TIPS OF THE WEEK:
- Consider refiguring shelving systems if what you want to store does not conform to your current set-up.
- Enjoy the memory journey, but don’t let it paralyze you. Continue to move on with the mission of downsizing.
I have turned the corner. My garage is starting to look like a garage instead of a dump site.
Revved by my progress, I decided to attack my painting racks. But what to do with them, and where?
I honed in on a small vertical space between the garage back wall and the first vertical studs. The area had been where I plopped items we rarely use. Read: Skis. In Florida. And those skis? Their boots’ plastic bottoms are dried up and cracked. They’d completely fallen off. Trash! That same wedge of space was loaded with camping gear, crutches, stadium seats, beach chairs plus an umbrella, and three bunches of golf clubs. (Three! We last used even a single club on a vacation in Martinique. More purging underway.)

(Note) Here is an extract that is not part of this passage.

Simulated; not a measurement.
{"formula": "SrHf(AsO4)2", "space_group": "C2/m", "property": "refractive index and optical absorption", "method": {"name": "r²SCAN by independent particles, moved to HSE06's gap, without excitons, local fields, phonons or spin–orbit coupling", "program": "dft", "known_error": "In our tests on 54 crystals with direct gaps over 1.2 eV, it missed the refractive index measured below the gap by 3% on average, while Abbe numbers were about a quarter too high, and absorption near the edge was often only half the measured."}, "notes": ["Coordinates of k are in the reciprocal axes of the conventional cell.", "The remaining notes are on the crystal's structure and ground state.", "The gap in r²SCAN is typically 20 to 30% too narrow, by our tests."], "structure": {"cell": {"a": 8.433, "b": 5.583, "c": 7.578, "beta": 92.24}, "sites": [["Sr", "2a", 0, 0, 0], ["Hf", "2c", 0, 0, 0.5], ["As", "4i", 0.3667, 0, 0.7268], ["O", "4i", 0.2374, 0, 0.5525], ["O", "4i", 0.2939, 0, 0.9258], ["O", "8j", 0.0193, 0.2503, 0.296]], "relaxed_in": "r²SCAN", "starting_structure": "a calculated one, made by putting other elements into a structure from the Materials Project or the Crystallography Open Database and relaxing it with the learned potential PET-OMat"}, "values": {"refractive_index_at_long_wavelengths": 1.73, "electronic_permittivity": 2.99, "refractive_index_at_589_nm": 1.75, "refractive_index_at_589_nm_by_polarisation": {"along b": 1.73, "at 5° from a": 1.74, "nearly perpendicular to the ab plane": 1.77}, "birefringence_at_long_wavelengths": 0.044, "birefringence_at_589_nm": 0.045, "abbe_number": 53, "onset_of_direct_absorption_at_1_per_μm_eV": 6.28, "onset_above_band_gap_eV": 0.41, "onset_of_direct_absorption_at_10_per_μm_eV": 7.06, "direct_absorption_at_589_nm_per_μm": 0, "efficiency_of_an_ideal_solar_cell_0.5_μm_thick_by_direct_absorption_percent": 0.0}, "ground_state": {"method": "r²SCAN", "program": "dft", "energy_above_hull_meV_per_atom": 7, "magnetic_order": "none"}, "notes_on_the_results": {"notes": ["Every transition is moved up by 1.26 eV, which makes the least direct gap 5.89 eV, as in HSE06. The band gap in HSE06 is 5.87 eV, and without phonons nothing is absorbed between the two.", "The transition across r²SCAN's least direct gap, at the zone-boundary point k = (1, 0, 0), is forbidden or nearly so: its Kane energy 2|p|²/m is under 0.01 eV. The first transition at that point whose mean Kane energy is 1 eV or more lies 1.65 eV higher.", "Direct absorption that is under 1 per μm, but can still matter in a thick piece, begins at the least direct gap of 5.89 eV.", "Some polarisation reaches 1 per μm at 5.99 eV, and at 6.77 eV all of them do, a spread of 0.78 eV. The first polarisation lies along b and the last at 31° from c, 90° apart.", "Up to 13 eV, the mean ε₂, smoothed, has peaks of 3.5 at 8.4 eV and 3.5 at 11.0 eV.", "The onsets share the error of HSE06's gap. In our tests on crystals other than halides to which it gave 4 to 6 eV, HSE06 missed 14 measured band gaps by 0.4 eV on average, nearly always too narrow, and 28 edges of absorption by as much, either way."]}, "run_times": {"this_property": ["HSE06 single point with band energies (12 atoms, 36 k-points, bands at 4 k-points): 17 s on 16 vCPUs (AMD EPYC).", "r²SCAN single point with independent-particle optics, 2 runs (12 atoms, 96 k-points): 22 s (1 k-point for the optics, 34 empty bands) and 3.1 min (48 empty bands) on 4 vCPUs (AMD EPYC).", "Together these used 19 vCPU-minutes."]}}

Once we skinnied down that bunch of bunk, we had to be creative about finding a logical, usable place the remaining items. My best bet, it seems, will be to build a horizontal shelf in another part of the garage, perhaps several feet up a wall. I added that to my post-purging to-do lost.
Now that the vertical space is empty, I will organize the items I intend to save and find the best placement for them within that location.
In the meantime, I also have to deal with the overloaded boxes of photos, cards, letters and other memorabilia that I brought into the house from the garage earlier during this project. Luckily I can sort through decades worth of paper products in the air conditioning. Still, it’s taking a lot of time.
One Sunday, I spent the whole day reading the cards and letters, one by one. I found many I did not remember. I enjoyed the day immensely, traveling back in time to my days as a young artist with my first shows in NY and LA, and reading letters from close friends and relatives who are not here anymore. But, no need to save paper! I took pictures of some letters; images will be easier to find on my computer than in a box. I almost cried when I saw my daughter’s baby feet printed from her birth and my son’s sonogram photo. Some of the boxes had been my step-mom’s. Those were easier to pare down. In fact, I quickly reduced six boxes to three—and I’ll forward one of those to my daughter.
I’m not done. I’ll need to cull through them again. I’m sure I’ll toss more in the trash when I go back through. That will need to come much later. First I need to get back into the garage.